Keeping it going after week 8
Short, regular training woven into everyday life — asking for a sit before meals, a down before the lead goes on — maintains skills far better than dedicated sessions alone. Pugs are clever dogs underneath the comedy. They just need you to meet them where they are.
Frequently asked questions
Are pugs easy to train?
Pugs are moderately trainable but have a reputation for stubbornness that can frustrate owners expecting quick results. They respond best to short, positive sessions with high-value food rewards. With consistency, most pugs can learn household manners and basic obedience reliably within a couple of months.
How long should pug training sessions be?
Five to ten minutes is the sweet spot for most pugs. They have short attention spans and can disengage quickly when pushed past this, making longer sessions counterproductive. Two brief sessions a day — one in the morning and one in the evening — tend to produce faster results than one long session.
Why does my pug ignore me when I'm training?
Pugs often switch off when they're bored, overheated, or when the reward on offer isn't motivating enough. Try switching to a higher-value treat like small pieces of cooked chicken or cheese, training in a cooler environment, and shortening your sessions. Repeating a cue more than twice without a response is usually a sign to change something rather than persist.
Can you train an older pug, or is it too late?

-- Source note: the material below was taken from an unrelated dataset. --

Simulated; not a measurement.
{"series": "Pairs of a vacancy of Ga with a defect on a site of P in zinc-blende GaP, at the charge -2", "what_changes": "the partner", "about": "These values are gathered from the members' own records, and the series may have further members that aren't given here. A pair of members is compared in the methods that have both. The methods disagree on it if two put it in opposite orders, each by more than any stated margin, and it's otherwise too close to tell if one is within that margin. Signs are counted likewise. A percentage is null where the mean size is within the margin. Agreement between methods doesn't show that they're right.", "quantities": [{"quantity": "the relaxation volume with the Fermi level tied to the valence band's edge, in Å³", "methods_and_checks": ["Plane-wave PAW DFT, from supercells' stresses, with each method on its own lattice. Against measurements, and as a share of their mean size, HSE06 missed the volumes of 12 dopants in Si, Ge, GaAs and diamond by 20% on average, the pressure shifts of 16 levels in Si, Ge, GaAs and InP by 19%, and the traceless dipoles of 6 defects in Si and diamond by 26%, with every clear sign right. Most of those levels' shifts are largely the band's own. No other host was checked, and so no oxide or nitride."], "members": [{"member": "O on a site of P", "HSE06": -24.5, "DD-r²SCAN": -24.0, "r²SCAN": -24.4}, {"member": "a vacancy of P", "HSE06": -21.4, "DD-r²SCAN": -20.9, "r²SCAN": -21.7}], "agreement": {"margin": 0.7, "all methods": {"on_each_member's_sign": {"agree": 2, "disagree": 0}, "on_each_pair's_order": {"agree": 1, "disagree": 0}}, "DD-r²SCAN against HSE06": {"on_each_member's_sign": {"agree": 2, "disagree": 0}, "on_each_pair's_order": {"agree": 1, "disagree": 0}, "mean_difference": 0.5, "mean_absolute_difference_as_percent_of_the_mean_size": 2.2, "mean_absolute_difference_in_changes_between_members_as_percent_of_their_mean_size": 0.0}, "r²SCAN against HSE06": {"on_each_member's_sign": {"agree": 2, "disagree": 0}, "on_each_pair's_order": {"agree": 1, "disagree": 0}, "mean_difference": -0.1, "mean_absolute_difference_as_percent_of_the_mean_size": 0.9, "mean_absolute_difference_in_changes_between_members_as_percent_of_their_mean_size": 12.9}}}]}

It's never too late. Adult and senior pugs learn new skills perfectly well — and older dogs often have slightly better focus than excitable puppies. The same positive reinforcement methods apply at any age. You may simply need to account for reduced mobility when teaching physical positions like down.
When should pug training start?
As soon as your puppy arrives home, typically from around eight weeks of age. Early socialisation and basic cue learning during the first few months has a lasting impact on temperament and behaviour. Even brief, playful sessions at this age build the habits and communication patterns you'll rely on for life.
Is pug training different in hot Australian weather?
Yes — this is important for pug owners in Australia. Because pugs can't regulate body temperature efficiently due to their flat faces, training outdoors should be limited to early morning or evening during warm months. Watch for rapid panting, drooling, or reluctance to move, and always have fresh water available. Keep outdoor sessions shorter than indoor ones.